I don’t know [what weapons will be used in the Third World War]. But I can tell you what they’ll use in the Fourth — rocks!
About This Quote
This remark is widely attributed to Albert Einstein in the early Cold War era, reflecting anxieties about nuclear weapons and the possibility that a future world war could devastate industrial civilization. Einstein was publicly engaged in anti-nuclear advocacy after World War II—supporting international control of atomic energy and warning about the catastrophic consequences of an arms race. However, despite its popularity in print and online, the quotation’s precise circumstances (date, audience, and wording) are not securely documented in Einstein’s authenticated writings or in a clearly traceable contemporaneous transcript.
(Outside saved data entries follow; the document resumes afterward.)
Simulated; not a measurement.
{"formula": "Fe(SO4)F", "space_group": "C2/c", "property": "magnetic ordering temperature, exchange couplings and magnons", "method": {"name": "r²SCAN+U (U = 2.5 eV on Fe) fit to collinear orders' energies, with a classical Monte Carlo", "program": "The DFT code and UppASD 6.0.2", "known_error": "On oxides and fluorides with a U it was mostly too low, and came within a quarter of the measured ordering temperature for 7 of 9 in our first test but only 1 of 11 in a second, where it gave 0.1 to 2 times the measured one, and it was far too high for a ferromagnetic iodide."}, "notes": ["The couplings are from the energies of collinear orders, with the relaxed crystal held. 16 runs were made, in cells of up to 28 atoms. The k-meshes have 30 to 63 points.", "The magnons are from linear spin-wave theory without anisotropy.", "The Curie–Weiss temperature is much rougher than an ordering temperature, and can have the wrong sign where couplings compete.", "A coupling's neighbours are the number of such pairs that an atom of its first site has, on average.", "With the same couplings, quantum spins S would have mean-field and Curie–Weiss temperatures (S + 1)/S times as large as these classical ones.", "With a U the couplings and magnons may still be too strong. Classical spins order too low, which can hide that in the temperature.", "The remaining notes are on the crystal's structure and ground state.", "In our tests on oxides, the gap in r²SCAN with a U missed measured ones by 0.5 eV on average, and was about as often too wide as too narrow.", "r²SCAN+U can choose the wrong magnetic order, or give one to a crystal that really has none."], "structure": {"cell": {"a": 7.345, "b": 7.091, "c": 7.334, "beta": 119.65}, "sites": [["Fe", "4c", 0.25, 0.25, 0], ["S", "4e", 0, 0.1352, 0.25], ["O", "8f", 0.0976, 0.2592, 0.162], ["O", "8f", 0.1615, 0.0174, 0.4187], ["F", "4e", 0, 0.6665, 0.25]], "relaxed_in": "r²SCAN+U (U = 2.5 eV on Fe)", "starting_structure": "a calculated one from the Materials Project"}, "values": {"neel_temperature_K": 114, "mean_field_temperature_K": 228, "curie_weiss_temperature_K": -258, "model_keeps_the_order": true, "magnon_bandwidth_meV": 25, "fastest_magnon_speed_km_per_s": 12, "slowest_magnon_speed_km_per_s": 2.2, "mean_spins_with_what_they_induce_μB": {"Fe": 5.0}, "chief_couplings": [{"pair": "Fe–Fe", "distance_Å": 3.69, "neighbours": 2, "spins": "opposed", "J_meV": -23.1}, {"pair": "Fe–Fe", "distance_Å": 5.1, "neighbours": 2, "spins": "opposed", "J_meV": -2.8}, {"pair": "Fe–Fe", "distance_Å": 5.1, "neighbours": 4, "spins": "parallel", "J_meV": -1.0}, {"pair": "Fe–Fe", "distance_Å": 6.34, "neighbours": 2, "spins": "opposed", "J_meV": -5.6}]}, "measured": ["The measured magnetic order is antiferromagnetic, in a pattern similar to A type, at 2 K, by neutron diffraction, on a powder (Melot et al., Chemistry of Materials, 2011).", "The measured Néel temperature is 100 K, by magnetic susceptibility (Melot et al., Chemistry of Materials, 2011).", "The measured Weiss temperature is −194 K, fitted from 200 to 300 K, from the magnetic susceptibility, on a powder (Melot et al., Chemistry of Materials, 2011).", "A real order can be non-collinear, or repeat over a longer distance than any of the few arrangements that are calculated.", "A measured Weiss temperature is the intercept of a fit, and depends on the range that is fitted and on the crystal field as well as on the exchange.", "Measured: Curie-Weiss temperature -194 K (fitted from 200 to 300 K, from the magnetic susceptibility, on a powder)."], "ground_state": {"method": "r²SCAN+U", "program": "dft", "energy_above_hull_meV_per_atom": 0, "magnetic_order": "antiferromagnetic"}, "notes_on_the_results": {"notes": ["They are fitted to E = −Σ J e·e over pairs of unit vectors, so a positive J favours parallel spins. There are 7 couplings, out to 7.3 Å, which take in those of longer bonds. Of the couplings, 3 are too small to tell from none, and taken as none. The fit misses the energies by 0.28 meV per spin, where those energies span 63 meV per spin.", "All of one atom's couplings add up to: Fe +59.0 meV. In such a sum each counts as positive where it favours this order. In the model, parallel spins lie 63 meV per spin above this order, with the structure held.", "In the model this order is stable against every small turn, so no spiral, canting or other order lies lower."]}, "run_times": {"this_property": ["r²SCAN+U single point, 14 runs (28 atoms, spin-polarised): from 10 s to 61 s (both of those: 36 k-points) on 16 vCPUs, summing to 4.3 min.", "r²SCAN+U single point, 2 runs (14 atoms, 63 k-points, spin-polarised): 34 to 57 s each on 4 vCPUs.", "UppASD, classical Heisenberg Monte Carlo temperature scan with the model's ground state and spin waves (4 spins and 20 couplings per cell, supercells of some thousands of spins): 19 s on 16 vCPUs (AMD EPYC).", "Together these used 81 vCPU-minutes."]}}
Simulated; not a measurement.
{"formula": "Al2GeO5", "space_group": "Cmcm", "property": "phonon spectrum", "method": {"name": "harmonic phonons by finite displacements in r²SCAN", "program": "The DFT code for the forces and phonopy 4.13 for the interpolation, with our own scripts for the force constants and sums", "known_error": "In our tests of r²SCAN on insulators without moments, the highest optical frequency at Γ, without any longitudinal shift, was typically 1.3% from the measured one (91 crystals) and the entropy at 298 K 1.2% (62), with nine in ten within about 6 and 4%, but one soft polar mode was 30% too low."}, "notes": ["The force constants are from frozen waves at 6 distinct wavevectors, on a superlattice that is at least 7 Å across.", "The LO–TO splitting is from Born charges and ε∞ found by perturbation theory with r²SCAN.", "The optical frequencies at Γ are without the shift of the longitudinal modes.", "On a superlattice under 10 Å across the displacements may be off by 5% or more, since it has few of the long waves on which they rest.", "The sums over the modes are given whether or not the crystal survives to each temperature, and leave out anharmonicity and thermal expansion.", "An instability between the calculated wavevectors could be missed, as could a weak one to a uniform strain.", "The Debye temperature is that of a Debye spectrum with the same mean frequency, and can lie far from the usual one, which rests on the sound waves.", "The dispersion's lines are in the reciprocal axes of the conventional cell, and run from Γ up to the wave that doubles the primitive cell. A point with * is interpolated, which is least sure for the lowest branches, and can make a real mode imaginary. At ζ = 0 the longitudinal modes have their shift for that direction. On a superlattice under 10 Å across, a low mode with * can be off by half or more, as one was in our test of HfVGe.", "Wavevectors q are in the reciprocal axes of the conventional cell. After ≡ comes the shortest equivalent one.", "The remaining notes are on the crystal's structure and ground state.", "The gap in r²SCAN is typically 20 to 30% too narrow, by our tests."], "caution": "The crystal's structure or ground state is in some doubt; see the notes after the results.", "structure": {"cell": {"a": 3.58, "b": 9.339, "c": 9.429}, "sites": [["Al", "8f", 0, 0.1371, 0.0617], ["Ge", "4c", 0, 0.8165, 0.25], ["O", "4c", 0, 0.2464, 0.25], ["O", "8f", 0, 0.0497, 0.6145], ["O", "8f", 0, 0.3121, 0.5782]], "relaxed_in": "r²SCAN", "starting_structure": "a calculated one from the Alexandria database"}, "values": {"has_imaginary_modes": false, "highest_frequency_cm-1": 952, "optical_frequencies_at_gamma_cm-1": [163, 163, 166, 204, 217, 225, 226, 252, 257, 266, 271, 306, 321, 336, 345, 347, 353, 388, 404, 409, 415, 429, 453, 467, 490, 516, 524, 530, 560, 575, 578, 584, 592, 611, 633, 678, 699, 733, 763, 770, 780, 808, 869, 916, 922], "highest_longitudinal_frequency_at_gamma_cm-1": 952, "frequencies_at_zone_boundary_cm-1": {"q = (0, 0, 1/2)": [78, 78, 102, 102, 161, 161, 223, 223, 227, 227, 259, 259, 292, 292, 315, 315, 340, 340, 351, 351, 414, 414, 421, 421, 438, 438, 495, 495, 512, 512, 539, 539, 587, 587, 600, 600, 654, 654, 724, 724, 725, 725, 797, 797, 869, 869, 919, 919], "q = (1/2, 1/2, 0)": [99, 126, 152, 171, 185, 198, 229, 236, 252, 260, 277, 280, 286, 301, 316, 334, 376, 377, 379, 382, 382, 405, 416, 432, 436, 447, 498, 503, 507, 514, 538, 563, 580, 585, 585, 602, 657, 660, 721, 730, 733, 754, 761, 784, 795, 861, 895, 920], "q = (1/2, 1/2, 1/2)": [112, 112, 161, 161, 187, 187, 236, 236, 270, 270, 283, 283, 306, 306, 335, 335, 344, 344, 370, 370, 393, 393, 432, 432, 442, 442, 472, 472, 540, 540, 565, 565, 578, 578, 588, 588, 658, 658, 726, 726, 739, 739, 768, 768, 831, 831, 911, 911], "q = (1, 0, 0) ≡ (0, 1, 0)": [116, 134, 145, 179, 195, 207, 227, 228, 249, 250, 255, 260, 267, 275, 280, 312, 314, 336, 336, 371, 386, 388, 390, 390, 398, 442, 463, 492, 505, 528, 546, 559, 587, 588, 610, 614, 667, 669, 698, 717, 729, 764, 770, 808, 809, 900, 925, 943], "q = (1, 0, 1/2) ≡ (0, 1, 1/2)": [146, 146, 154, 154, 204, 204, 230, 230, 252, 252, 252, 252, 271, 271, 291, 291, 333, 333, 350, 350, 388, 388, 389, 389, 436, 436, 466, 466, 502, 502, 572, 572, 595, 595, 598, 598, 681, 681, 706, 706, 724, 724, 798, 798, 852, 852, 938, 938]}, "dispersion_cm-1": {"(ζ, 0, 0)": {"ζ = 0": [0, 0, 0, 163, 163, 166, 204, 217, 225, 226, 257, 266, 269, 271, 306, 321, 336, 345, 353, 369, 388, 404, 409, 415, 429, 453, 467, 490, 516, 524, 530, 560, 575, 578, 584, 611, 633, 678, 699, 733, 755, 763, 780, 808, 869, 874, 916, 922], "ζ = 1/2*": [115, 133, 149, 176, 186, 212, 212, 242, 243, 249, 254, 283, 283, 299, 325, 340, 362, 371, 372, 382, 402, 404, 417, 442, 455, 464, 495, 497, 506, 513, 531, 542, 569, 575, 605, 618, 656, 659, 721, 727, 732, 755, 760, 788, 794, 857, 895, 920], "ζ = 1": [116, 134, 145, 179, 195, 207, 227, 228, 249, 250, 255, 260, 267, 275, 280, 312, 314, 336, 336, 371, 386, 388, 390, 390, 398, 442, 463, 492, 505, 528, 546, 559, 587, 588, 610, 614, 667, 669, 698, 717, 729, 764, 770, 808, 809, 900, 925, 943]}, "(0, ζ, 0)": {"ζ = 0": [0, 0, 0, 163, 163, 166, 204, 217, 225, 226, 252, 257, 266, 271, 306, 323, 336, 345, 347, 353, 388, 404, 409, 423, 429, 453, 490, 516, 524, 530, 549, 560, 575, 578, 592, 611, 633, 655, 678, 699, 763, 770, 780, 797, 808, 916, 922, 952], "ζ = 1/2*": [75, 78, 161, 170, 186, 189, 207, 213, 230, 242, 251, 269, 277, 278, 282, 294, 299, 345, 367, 376, 379, 385, 388, 402, 431, 462, 474, 491, 501, 530, 543, 571, 572, 590, 604, 611, 653, 669, 695, 699, 761, 764, 770, 794, 809, 908, 927, 946], "ζ = 1": [116, 134, 145, 179, 195, 207, 227, 228, 249, 250, 255, 260, 267, 275, 280, 312, 314, 336, 336, 371, 386, 388, 390, 390, 398, 442, 463, 492, 505, 528, 546, 559, 587, 588, 610, 614, 667, 669, 698, 717, 729, 764, 770, 808, 809, 900, 925, 943]}, "(0, 0, ζ)": {"ζ = 0": [0, 0, 0, 163, 165, 166, 204, 225, 226, 252, 257, 266, 271, 306, 321, 330, 336, 345, 347, 353, 388, 409, 415, 424, 453, 459, 467, 490, 516, 524, 530, 560, 577, 584, 592, 611, 633, 678, 699, 713, 733, 763, 770, 808, 869, 869, 916, 922], "ζ = 1/4*": [39, 53, 78, 129, 142, 202, 213, 218, 226, 229, 253, 267, 290, 299, 311, 326, 336, 344, 347, 353, 400, 411, 419, 422, 443, 455, 474, 499, 515, 520, 527, 553, 581, 587, 594, 607, 638, 670, 707, 717, 731, 746, 784, 805, 869, 869, 917, 921], "ζ = 1/2": [78, 78, 102, 102, 161, 161, 223, 223, 227, 227, 259, 259, 292, 292, 315, 315, 340, 340, 351, 351, 414, 414, 421, 421, 438, 438, 495, 495, 512, 512, 539, 539, 587, 587, 600, 600, 654, 654, 724, 724, 725, 725, 797, 797, 869, 869, 919, 919]}}, "density_of_states": {"bin_width_cm-1": 50, "percent_of_modes": [0, 1, 5, 5, 8, 10, 7, 9, 8, 7, 6, 7, 3, 4, 6, 5, 3, 2, 4]}, "mean_frequency_cm-1": 465, "mean_frequency_by_element_cm-1": {"Al": 424, "Ge": 290, "O": 517}, "debye_temperature_of_the_mean_frequency_K": 893, "widest_gap_cm-1": 0, "zero_point_energy_meV_per_atom": 86.5, "vibrational_free_energy_meV_per_atom": {"50 K": 86, "100 K": 86, "200 K": 81, "298 K": 70, "600 K": 6, "1000 K": -133}, "vibrational_entropy_J_per_K_mol_atoms": {"50 K": 0.4, "100 K": 2.1, "200 K": 7.6, "298 K": 13.3, "600 K": 27.1, "1000 K": 38.9}, "isochoric_heat_capacity_J_per_K_mol_atoms": {"50 K": 1.1, "100 K": 4.6, "200 K": 11.9, "298 K": 16.6, "600 K": 22.1, "1000 K": 23.8}, "isochoric_specific_heat_at_298_K_J_per_g_K": 0.642, "mean_on_site_force_constant_N_per_m": {"Al": 333, "Ge": 477, "O": 302}, "rms_displacement_along_one_axis_at_298_K_Å": {"Al": 0.061, "Ge": 0.055, "O": 0.072}, "rms_displacement_along_one_axis_at_0_K_Å": {"Al": 0.043, "Ge": 0.033, "O": 0.052}, "rms_displacement_by_axis_at_298_K_Å": {"Al": {"a": 0.057, "b": 0.062, "c": 0.065}, "Ge": {"a": 0.055, "b": 0.057, "c": 0.053}, "O": {"a": 0.077, "b": 0.066, "c": 0.073}}}, "ground_state": {"method": "r²SCAN", "program": "dft", "energy_above_hull_meV_per_atom": 58, "magnetic_order": "none"}, "notes_on_the_results": {"notes": ["The zone's boundary is listed only where a wave doubles the cell. The softest mode there has 38% of its kinetic energy on Ge, 37% on O and 25% on Al, and moves the atoms mostly along b.", "The spectrum has no gap wider than 6 cm⁻¹.", "The remaining notes are on the crystal's structure and ground state.", "The crystal lies 58 meV per atom above another structure of this formula, one built by analogy with a form of Al₂SiO₅, in space group P-1."]}, "run_times": {"this_property": ["r²SCAN single point, 17 runs (16 atoms, 64 k-points): 10 to 22 s each on 4 vCPUs (AMD EPYC), summing to 3.9 min.", "r²SCAN single point, 49 runs (32 atoms, 32 k-points): 5 to 11 s each on 16 vCPUs (AMD EPYC), summing to 7.1 min.", "r²SCAN DFPT permittivity and Born charges with their ground state (16 atoms, 80 k-points, further k-points of its own for the field's response): 10 s on 16 vCPUs (AMD EPYC).", "phonopy, phonon spectrum and thermal properties from given force constants (16 atoms): 6 s on 4 vCPUs (AMD EPYC).", "phonopy, phonon density of states from given force constants (16 atoms): 4 s on 4 vCPUs (AMD EPYC).", "phonopy, phonon dispersion from given force constants (16 atoms): 2 s on 4 vCPUs (AMD EPYC).", "Together these used 2.2 vCPU-hours."]}}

"normal_intensity_km_per_mol": {"r²SCAN+rVV10": 37, "rev-vdW-DF2": 31}}, {"assignment": "skeletal bend at CH on two C", "at": "C129 C132", "share_percent": 69, "mixed_with": "skeletal bend at C on two C and N (15%)", "modes": 1, "harmonic_per_cm": {"r²SCAN+rVV10": 425, "rev-vdW-DF2": 409, "PBEsol": 407}, "harmonic_with_D_per_cm": 381, "normal_intensity_km_per_mol": {"r²SCAN+rVV10": 1.5, "rev-vdW-DF2": 0.5, "PBEsol": 0.0}, "in_plane_intensity_km_per_mol": {"PBEsol": 2.1}}, {"assignment": "skeletal bend at C on two C and N", "at": "C128", "share_percent": 27, "mixed_with": "Hf–N stretch of NH on C and Hf (21%); skeletal bend at Hf on N and six O (19%)", "coupling_percent": 6, "modes": 1, "harmonic_per_cm": {"r²SCAN+rVV10": 364, "rev-vdW-DF2": 352, "PBEsol": 331}, "harmonic_with_D_per_cm": 350, "normal_intensity_km_per_mol": {"r²SCAN+rVV10": 7.9, "rev-vdW-DF2": 8.0, "PBEsol": 4.0}, "in_plane_intensity_km_per_mol": {"PBEsol": 17}}], "strongest_left_out_for_their_coupling": ["antisymmetric Hf–O stretch of OH on two Hf", "skeletal bend at OH on two Hf"], "agreement": "rev-vdW-DF2's wavenumbers lie a mean 2.7% below r²SCAN+rVV10's, and it agrees on the order of 59 of 60 pairs of bands 20 to 200 cm⁻¹ apart. PBEsol's wavenumbers lie a mean 3.2% below r²SCAN+rVV10's, and it agrees on the order of 44 of 46 pairs of bands 20 to 200 cm⁻¹ apart.", "positions_Å": "Hf97 -3.60 9.32 13.53; O115 -5.18 6.35 14.85; N127 -3.83 9.19 15.65; C128 -4.98 9.40 16.40; C129 -5.54 8.40 17.23; C130 -6.73 8.62 17.91; C131 -7.40 9.83 17.83; C132 -6.84 10.84 17.06; C133 -5.66 10.64 16.34; H134 -4.66 7.08 15.23; H135 -3.12 8.69 16.17; H136 -5.03 7.45 17.33; H137 -7.13 7.82 18.53; H138 -8.33 10.00 18.37; H139 -7.27 11.84 17.06; H140 -5.19 11.47 15.84"}, "difference_spectrum": {"about": "r²SCAN+rVV10's harmonic spectrum of the moving groups alone, after the step less before, for a field along the normal, with Gaussian lines 20 cm⁻¹ wide at half height. These are its largest peaks above 1130 cm⁻¹ that come from the bands given, each as the km/mol of one line of the same height. A band that only shifts shows as a loss beside a gain, and gases aren't included. Nor are any groups that were held, whose intensities can change by as much or more, as an adsorbate screens or turns them.", "peaks": [{"per_cm": 3809, "loss": 13, "mostly": "O–H stretch of OH on Hf"}, {"per_cm": 3588, "gain": 28, "mostly": "O–H stretch of weakly hydrogen-bonded OH on two Hf"}, {"per_cm": 3490, "gain": 1.4, "mostly": "N–H stretch of NH on C and Hf"}, {"per_cm": 3182, "gain": 3.5, "mostly": "C–H stretch of CH on two C"}, {"per_cm": 3158, "gain": 2.2, "mostly": "C–H stretch of CH on two C"}, {"per_cm": 3112, "loss": 38, "mostly": "O–H stretch of hydrogen-bonded OH on two Hf"}, {"per_cm": 1624, "gain": 21, "mostly": "C–C stretch of CH on two C"}, {"per_cm": 1511, "gain": 17, "mostly": "bend of CH on two C"}, {"per_cm": 1475, "gain": 1.2, "mostly": "bend of CH on two C"}, {"per_cm": 1343, "gain": 5.6, "mostly": "bend of CH on two C"}, {"per_cm": 1279, "gain": 34, "mostly": "C–N stretch of NH on C and Hf"}, {"per_cm": 1210, "gain": 19, "mostly": "bend of NH on C and Hf"}]}, "run_times": ["r²SCAN+rVV10 relaxation in VASP, after a rough warm-up in PBEsol, 3 runs (126 to 137 atoms): 1,582 to 7,788 s each on 32 vCPUs (AMD EPYC).", "r²SCAN+rVV10 force constants and dipole derivatives by finite differences in VASP, after a rough warm-up in PBEsol, 7 runs (126 to 137 atoms): 2,811 to 27,648 s each on 32 vCPUs (AMD EPYC, Intel Xeon).", "rev-vdW-DF2 relaxation in VASP, after a rough warm-up in PBEsol, 3 runs (126 to 137 atoms): 1,130 to 11,230 s each on 16 vCPUs (AMD EPYC).", "rev-vdW-DF2 force constants and dipole derivatives by finite differences in VASP, after a rough warm-up in PBEsol, 5 runs (126 to 137 atoms): 2,540 to 10,935 s each on 16 vCPUs (AMD EPYC).", "PBEsol relaxation in VASP, after a rough warm-up in PBEsol, 3 runs (126 to 137 atoms): 1,282 to 9,622 s each on 16 vCPUs (AMD EPYC).", "PBEsol force constants and dipole derivatives by finite differences in VASP, after a rough warm-up in PBEsol, 5 runs (126 to 137 atoms): 1,707 to 8,060 s each on 16 vCPUs (AMD EPYC).", "PBEsol Born charges by perturbation theory in VASP, after a rough warm-up in PBEsol, 2 runs (126 to 137 atoms): 9,593 to 9,650 s each on 16 vCPUs (AMD EPYC, Intel Xeon)."]}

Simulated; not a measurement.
{"formula": "BaSr2O3", "space_group": "Immm", "property": "point defect", "of": {"defect": "Ba on Sr's site"}, "method": {"name": "r²SCAN supercell at one k-point, searched from several starting structures in PBEsol, corrected for its size, and set against HSE06's band edges", "program": "VASP 6.6.1, with our DFT code for the band edges and the permittivity, and pydefect 0.10.1 for the correction"}, "notes": ["Charges from +2 to −2 were calculated, in a supercell of 54 atoms whose images lie 11.2 Å apart. There, at one mean-value k-point, away from Γ, VASP relaxed 17 defect structures with PBEsol, and then, with r²SCAN, the best at each charge that the defect held. A relaxation stops, often at its first step in the second functional, once it is predicted to gain under 4 meV more in the first or 8 meV in the second, and that gain is counted. One that runs out of steps may have up to 50 meV left. The size correction (after Kumagai and Oba) uses a static permittivity of 24 to 33 by axis.", "O₂ is taken as no richer than at 1000 K and 1 bar, and all else is at 0 K.", "An electron that might trap itself beside it wasn't sought. Only the nearest neighbours are listed, so longer bonds may be left out. HSE06 often makes so wide a gap too narrow, by a few tenths of an eV or, in the widest, by over 2 eV, so levels may lie further from one edge or both than is given, and one just inside the true gap may be missed. The edges' error also passes into the formation energies of charged states, and of those with a shallow or localised carrier.", "The remaining notes are on the crystal's structure and ground state.", "The gap in r²SCAN is typically 20 to 30% too narrow, by our tests."], "caution": "Some of these results are doubtful; see the notes after them.", "structure": {"cell": {"a": 3.726, "b": 5.301, "c": 11.267}, "sites": [["Ba", "2a", 0, 0, 0], ["Sr", "4i", 0, 0, 0.3316], ["O", "2d", 0.5, 0, 0.5], ["O", "4j", 0.5, 0, 0.1783]], "relaxed_in": "r²SCAN", "starting_structure": "a calculated one from the Alexandria database"}, "values": {"host_band_gap_eV": 3.92, "stable_charges": [0], "transition_levels": [], "formation_energy_with_fermi_level_at_valence_band_top_eV": {"0": 0.28}, "formation_energy_with_fermi_level_in_mid_gap_eV": 0.28, "growth_for_these_energies": {"favours_the_defect": "most", "chemical_potentials_from_elements_at_0_K_eV": {"Ba": -4.42, "Sr": -4.85}, "in_equilibrium_with": ["the phases into which the crystal would decompose, in its place", "solid BaO from the Materials Project", "solid SrO from the Materials Project"]}}, "ground_state": {"method": "r²SCAN", "program": "our DFT code", "energy_above_hull_meV_per_atom": 25, "magnetic_order": "none"}, "notes_on_the_results": {"notes": ["Aligned by the mean electrostatic potential, HSE06's valence-band top lies 0.75 eV below r²SCAN's, and its conduction-band bottom 0.34 eV above r²SCAN's, whose gap is 2.84 eV with the supercell's settings. Unless it is said below, a deep level stays put while those edges move, so its depth changes by that edge's shift.", "At a charge of 0, it has 6 O at 2.64 to 2.76 Å, where Sr had 6 O at 2.54 to 2.66 Å. At a charge of +1 the defect has the localised hole. 67% of its orbital is on one O, with 11% on another O and 7% on one Ba, up to 5.2 Å away. The first O's 3 bonds to Sr, of 2.54 to 2.67 Å, lengthen by 0.11 Å, and its 3 bonds to Ba, of 2.64 to 2.76 Å, change by between −0.04 and +0.13 Å.", "These energies put the crystal 25 meV per atom above its competing phases of other formulas, which is within the functional's error, so it is taken as level with them, which narrows the chemical potentials' range or fixes them.", "The following capture's numbers are only for information, and aren't settled, since the energy of one of its two charges isn't. At a charge of +1 the defect can capture an electron from the conduction-band bottom, which frees 3.74 eV. The atoms then move, by 2.7 amu^½ Å in mass-weighted distance, and give 0.91 eV to phonons, so the emission peaks at 2.83 eV. Of that relaxation, 0.45 eV is the correction for the cell's size, mostly for the ions' polarisation beyond it. The motion and its forces are only those within the cell. By the forces that set off that motion, the phonons' mean energy is 36 meV, and so the Huang–Rhys factor is 25. That makes the band 0.43 eV wide at half its height in the cold, and 0.55 eV at 300 K. The two states' parabolas cross 2.2 eV up, which is the classical barrier to capture without light. Any error in HSE06's gap passes into these energies.", "A hole traps itself beside it by 0.18 eV, and in the perfect crystal by 0.24 eV, so the defect hardly binds it, and the energy and levels at a charge of +1 aren't counted.", "These numbers aren't settled, and are only for information. With the Fermi level at the valence-band top, the formation energy came out at 1.93 eV at a charge of +2 and 0.10 eV at +1. A localised carrier's energy is from an orbital of the distorted cell without it, and moves with its band edge from r²SCAN to HSE06. Counted from the valence-band top, the runs put the level (+1/0) at 0.18 eV.", "Another form of this crystal is 4 meV per atom lower, so this one may be unstable to a distortion that this supercell can't hold."], "on_the_method": {"known_error": "This sort of defect wasn't checked systematically, but donors' levels deeper than 0.1 eV were 0.4 eV from measured ones on average, and anion vacancies' 0.6 eV; formation energies were 0.5 eV off for Schottky and Frenkel pairs, nearly all in halides, and a like calculation of neutral oxygen vacancies was 0.8 eV off."}}, "run_times": {"this_property": ["Our DFT code, r²SCAN single point (6 atoms, 72 k-points): 7 s on 4 vCPUs (AMD EPYC).", "Our DFT code, HSE06 single point with band energies (6 atoms, 72 k-points, bands at 1 k-point): 9 s on 16 vCPUs (AMD EPYC).", "Our DFT code, r²SCAN single point with band energies (6 atoms, 243 k-points, bands at 4 k-points): 8 s on 4 vCPUs (AMD EPYC).", "Our DFT code, r²SCAN DFPT Γ-point phonons, permittivity and Born charges with their ground state (6 atoms, 135 k-points, further k-points of its own for the field's response): 19 s on 16 vCPUs (AMD EPYC).", "pydefect, finite-size charge corrections, 19 runs: 2 to 4 s each on 4 vCPUs, summing to 51 s.", "Its runs, timed or not, include those on the perfect crystal, and any on an element, but not those behind its hull of competing phases."]}}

It appears to have circulated largely through later recollection and secondary quotation collections rather than a definitive primary source.
Interpretation
The line is a darkly comic way of stating that a nuclear world war would likely destroy modern industrial society. By refusing to predict the weapons of World War III, the speaker emphasizes uncertainty about escalation, but the certainty about “rocks” in World War IV underscores the expected collapse of technology, infrastructure, and social order. The quote functions less as a literal forecast than as a moral warning: the true “victory” in a nuclear conflict would be mutual ruin, leaving survivors reduced to pre-modern conditions. Its enduring appeal comes from compressing a complex argument about deterrence and existential risk into a memorable, chilling image.
Variations
1) “I know not with what weapons World War III will be fought, but World War IV will be fought with sticks and stones.”
2) “I don’t know what weapons will be used in the Third World War, but the Fourth will be fought with sticks and stones.”
3) “I do not know what weapons will be used in World War III, but World War IV will be fought with rocks.”